How Long Does Reexamination Take?

Scott Daniels | November 21, 2011

A critical issue in cases with parallel District Court infringement actions and PTO reexaminations is whether the court will stay its proceeding pending completion of the reexamination.  A court’s ruling on whether to stay often turns on how long it expects the reexamination to last.  A judge is quite likely to stay a case when he or she expects a short reexamination, but is  just as likely to deny a stay when a long reexamination is anticipated. 

The PTO keeps statistics on the average length of reexaminations, and those statistics are routinely cited by patentees and accused infringers alike, as support for their respective positions.  But there is no “average” reexamination and the length of pendency varies widely.  Two PTO Board reexamination decisions from last week illustrate the point.  Both reexaminations were inter partes and both resulted in cancelation of the claims at issue.  Yet one lasted two years and eight months (95/000,444), and the other, six years and five months (95/000,099).  Moreover, there is at least anecdotal evidence that the PTO is now handling reexaminations a good deal more expeditiously than its historical data would suggest.

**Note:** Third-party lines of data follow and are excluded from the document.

Task: estimate the DFT-PBEsol result for Bi<sub>Nb</sub> in potassium niobate [#6] (1 in 6).
Answer: a 4.032 Å, lattice constant b 4.044 Å, length of lattice vector c 4.008 Å, mean dopant-site bond length (CN = 6) 2.091 Å and volume change per atom 2.016 %

Q: What does DFT-r2SCAN give for Se<sub>Mo</sub> in cubic perovskite BaMoO<sub>3</sub> [#221] (12.5% Se) (remark: doubtful: the cell's symmetry or starting geometry may have kept it from a lower structure)?
A: The a is 4.047 Å, the mean dopant-site bond length (CN = 6) is 2.023 Å and the volume change per atom is 0.610 %.

Task: estimate the DFT-PBEsol result for Gd<sub>La</sub> in double perovskite GeLa<sub>2</sub>MgO<sub>6</sub> (1 in 6).
Answer: a 5.500 Å, length of lattice vector c 13.20 Å, mean dopant-site bond length (CN = 3) 2.298 Å and volume change per atom -0.783 %

Task: estimate the DFT-PBEsol result for CuPPtS<sub>2</sub> [#36].
Answer: a 3.680 Å, lattice constant b 15.50 Å and length of lattice vector c 5.693 Å

Q: What does DFT-r2SCAN give for Te<sub>Bi</sub> in half-Heusler BiNiSc (1 in 8)?
A: The a is 6.194 Å, the mean dopant-site bond length (CN = 4) is 2.625 Å and the volume change per atom is -0.749 %.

This apparent distinction between the PTO’s statistics and individual reexaminations was the focus of a thoughtful stay opinion last week by Chief Judge Garrett Brown of the New Jersey District Court in LG Electronics v. Whirlpool.  Judge Brown had previously stayed the case at Whirlpool’s request pending completion of reexamination of the four patents-in-suit.  LG later sought reconsideration of the stay, arguing in part that Judge Brown’s initial expectation – that the reexaminations were moving quickly and that a final determination is imminent – was mistaken.

But Judge Brown was not buying: “LG would have the Court ignore what has actually taken place and substitute statistical evidence of the average pendency of inter partes reexamination.” He acknowledged LG’s assertion “that the entire reexamination process, including all appeals, is statistically likely to take as long as four years.  Statistical evidence is clearly unconvincing in the face of an actual timeline” (emphasis added).  In fact, the reexaminations proceeded much faster than would be expected from the statistics.  “[T]hree of the four reexaminations have rendered actions closing prosecution and have issued right of appeal notices in under 12 months, far short of LG’s 36 month prediction.” 

Judge Brown is not alone is his skepticism of the pendency statistics.  Many judges, who have issued stays, have also limited the period of the stay so that they revisit the stay decision if the reexaminations linger on.  Conversely, many judges, who have initially issued denials seem to be quite willing to reconsider those denials when the parallel reexamination moves more quickly than expected.  For litigants the message is to argue the particulars of the case at hand, rather than to rely solely on the PTO’s data.